Using Intelligent Personal Annotations to Improve Human Activity Recognition for Movements in Natural Environments

Personal tracking algorithms for health monitoring are critical for understanding an individual's life-style and personal choices in natural environments (NE). In order to train such tracking algorithms in NE, however, annotated data is needed, particularly when tracking a variety of activities of daily living. These algorithms are often trained in laboratory settings, with expectations that they will perform equally well in NE, which is often not the case; they must be trained on annotated data collected in NE and wearable computers provide opportunities to collect such data, though the process is burdensome.

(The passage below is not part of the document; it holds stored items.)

Q: What does HSE06@PBE give for PI₃ (phosphorus(III) iodide) [#148]?
A: The computed largest gap near EF is 2.811 eV and the computed HOMO-LUMO gap is 2.811 eV.

Q: What does HSE give for Si substituting for Sb (next to 6 Se) in a sheet of Sb2Se2Te (under -1.6% of biaxial strain in its plane, 7.14% Si) (remark: doubtful: differences from other cells or methods may come from unequal k-meshes, smearings or other settings)?
A: The computed largest gap near EF is 0.379 eV, the computed HOMO-LUMO gap is 0.379 eV, the total spin magnetic moment of the cell is 1 μB and the largest atomic spin magnetic moment is 0.168 μB.

Task: estimate the PBE+D3(BJ) result for BiI [P-1].
Answer: computed largest gap near EF 0.517 eV and computed HOMO-LUMO gap 0.517 eV
In experiments on BiI (C2/m), the band gap is 0.17 eV (roughly, a direct gap, at 80 K, by angle-resolved photoemission, on a single crystal).

Task: estimate the GGA-PBEsol result for ScInN₂ [#123].
Answer: computed largest gap near EF 0.559 eV and computed HOMO-LUMO gap 0.559 eV

Q: What does LDA give for Al₂PCl₂Br [#10]?
A: The computed largest gap near EF is 1.693 eV and the computed HOMO-LUMO gap is 1.693 eV.

Task: estimate the r2SCAN+rVV10 result for Sn4S5Se2Te [Cm].
Answer: computed largest gap near EF 0.393 eV and computed HOMO-LUMO gap 0.393 eV

Task: estimate the GGA-PBEsol result for Mg_In in Sc₃InN₄ [#65] (1-in-4 replacement).
Answer: computed largest gap near EF 0.657 eV and computed HOMO-LUMO gap 0.000 eV

Task: estimate the GLLB-SC result for a neutral Sn vacancy in TiSn3S8 [R-3m] (24-atom cell).
Answer: computed largest gap near EF 1.766 eV and computed HOMO-LUMO gap 1.766 eV

Q: What does PBE+U give for SrTiO₃ (strontium titanium oxide) [#123] (with +1.5% equibiaxial strain applied parallel to (001))?
A: The computed largest gap near EF is 2.252 eV and the computed HOMO-LUMO gap is 2.252 eV.
In experiments on unstrained SrTiO3 (cubic perovskite, Pm-3m), the band gap is 3.2 eV.

Q: What does PBE0@PBE give for a 2D sheet of SiP (silicon monophosphide)?
A: The computed largest gap near EF is 3.337 eV and the computed HOMO-LUMO gap is 3.337 eV.

Q: What does GGA-PBE give for Sn_Ga in GaAlPSb [#24] (1-in-8 replacement)?
A: The computed largest gap near EF is 0.234 eV and the computed HOMO-LUMO gap is 0.000 eV.

Q: What does GGA-PBEsol give for Al_Ge in a sheet of GeTiO₃ (1-in-6 replacement)?
A: The computed largest gap near EF is 1.734 eV and the computed HOMO-LUMO gap is 0.000 eV.

Q: What does HSEsol give for a 2D sheet of Hf₂ZrS₆?
A: The computed largest gap near EF is 2.054 eV and the computed HOMO-LUMO gap is 2.054 eV.

Q: What does r2SCAN+D3(BJ) give for I_Te (site 1 of 2) in Al₂TeSe [#156] (1-in-8 replacement)?
A: The computed largest gap near EF is 0.406 eV and the computed HOMO-LUMO gap is 0.234 eV.

Q: What does GGA-PBEsol give for vanadium at the Zr position in HfZr₂TiO₈ [#111] (1-in-4 replacement)?
A: The computed largest gap near EF is 1.718 eV and the computed HOMO-LUMO gap is 0.389 eV.

Task: estimate the PBEsol+D3(BJ) result for Sb_Si in cubic perovskite strontium metasilicate (1-in-8 replacement).
Answer: computed largest gap near EF 2.399 eV and computed HOMO-LUMO gap 0.000 eV

Q: What does PBE+D3(BJ) give for Zn_Ag (3-fold site) in Ag₂S (silver(I) sulfide) [#63] (1-in-16 replacement)?
A: The computed largest gap near EF is 0.362 eV and the computed HOMO-LUMO gap is 0.000 eV.
Experiment gives undoped Ag2S (P21/c) a band gap of 1.14 eV.

Q: What does r²SCAN give for B substituting for Si in α-cristobalite SiO2 [P43212] (12.5% B)?
A: The computed largest gap near EF is 5.877 eV and the computed HOMO-LUMO gap is 0.303 eV.
Experiment gives undoped SiO2 (phase not stated) a band gap of 9.0 eV (300 K).

Task: estimate the HSE06@PBE result for GaAlO₃ [#155].
Answer: computed largest gap near EF 5.511 eV and computed HOMO-LUMO gap 5.511 eV
In the lab, GaAlO3 (alloy, R-3c) shows a band gap of 6.45 eV (film, XPS energy-loss onset).

Q: What does LDA give for neutral Oᵢ in matlockite-type bismuthyl bromide (24 atoms/cell)?
A: The computed largest gap near EF is 1.945 eV and the computed HOMO-LUMO gap is 1.945 eV.
Experiment gives undoped BiOBr (P4/nmm) a band gap of 2.83 eV (powder, diffuse reflectance).

Task: estimate the PBEsol+D3 result for CsAlO₂ (caesium aluminate) [#227].
Answer: computed largest gap near EF 4.149 eV and computed HOMO-LUMO gap 4.149 eV

Q: What does HSE06@PBE give for As₂S₃ (diarsenic trisulfide) [#12]?
A: The computed largest gap near EF is 1.438 eV and the computed HOMO-LUMO gap is 1.438 eV.
In the lab, As2S3 (amorphous) shows an optical gap of 2.34 eV (optical absorption).

Task: estimate the vdW-DF-C09 result for vanadium at the Mo position (site 3 of 4) in MoSSe [#156] (8.33% V substitution).
Answer: computed largest gap near EF 0.223 eV and computed HOMO-LUMO gap 0.000 eV
As measured, MoSSe (P3m1) has an optical gap of 1.68 eV (film, 1 layer, photoluminescence).

Task: estimate the HSE06@PBE result for neutral V_S (next to 4 Cd) in MgCd₅S₃Te₃ [#6] (24 atoms/cell).
Answer: computed largest gap near EF 1.581 eV and computed HOMO-LUMO gap 1.581 eV

Q: What does HSE06@PBE give for wurtzite gallium(III) nitride [#186]?
A: The computed largest gap near EF is 3.203 eV and the computed HOMO-LUMO gap is 3.203 eV.
In experiments on it, the band gap is 3.4 eV (bulk).

Q: What does HSE give for Ni_Ti (site 2 of 2) in h-barium titanium oxide (1-in-6 replacement) (remark: doubtful)?
A: The computed largest gap near EF is 1.967 eV.
As measured, BaTiO3 (perovskite) has a band gap of 3.2 eV (approximate, undoped).

Task: estimate the GGA-PBEsol result for Sb_S in a sheet of Pt₃SSe₅ (1-in-4 replacement).
Answer: computed largest gap near EF 1.093 eV and computed HOMO-LUMO gap 0.000 eV

Q: What does PBE0+D3(BJ) give for Sc₂InN₃ [#71]?
A: The computed largest gap near EF is 2.953 eV and the computed HOMO-LUMO gap is 2.953 eV.

Q: What does WC give for Nb substituting for Mo in WMoO6 [P4mm] (1 in 4)?
A: The computed largest gap near EF is 0.517 eV and the computed HOMO-LUMO gap is 0.000 eV.

Task: estimate the GGA-PBE result for SnGeSiN₄ [#8].
Answer: computed largest gap near EF 0.992 eV and computed HOMO-LUMO gap 0.992 eV

Q: What does GGA-PBE give for CsAg2I3 [Cmcm]?
A: The computed largest gap near EF is 2.353 eV and the computed HOMO-LUMO gap is 2.353 eV.

Q: What does HSE give for neutral Ge_Si (next to 1 Ge, 2 Si and 1 Sn) in Sn₃Si₈Ge [#157] (36 atoms/cell)?
A: The computed largest gap near EF is 0.361 eV and the computed HOMO-LUMO gap is 0.361 eV.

Therefore, we propose an intelligent scoring algorithm that limits the number of user annotation requests through the confidence of predictions generated by the tracking algorithm and automatically annotating data with high confidence. We enhance our scoring algorithm by providing improvements in our tracking algorithm by obtaining context data from nearable sensors. Each specific context of a user bounds the set of activities that can likely occur, which in turn improves the tracking algorithm and confidence. Finally, we propose a hierarchical annotation approach, where repeated use allows us to ask for detailed annotations that differentiate fine-grained differences in ways individuals perform activities. We validate our approach in a diet monitoring case study. We vary the number of annotations requested per day to evaluate model accuracy; we improve accuracy in NE by 8% when restricting requests to 20 per day and improve F1-score of activities by 11% with hierarchical annotations, while discussing implementation, accuracy, and power consumption in real-time use.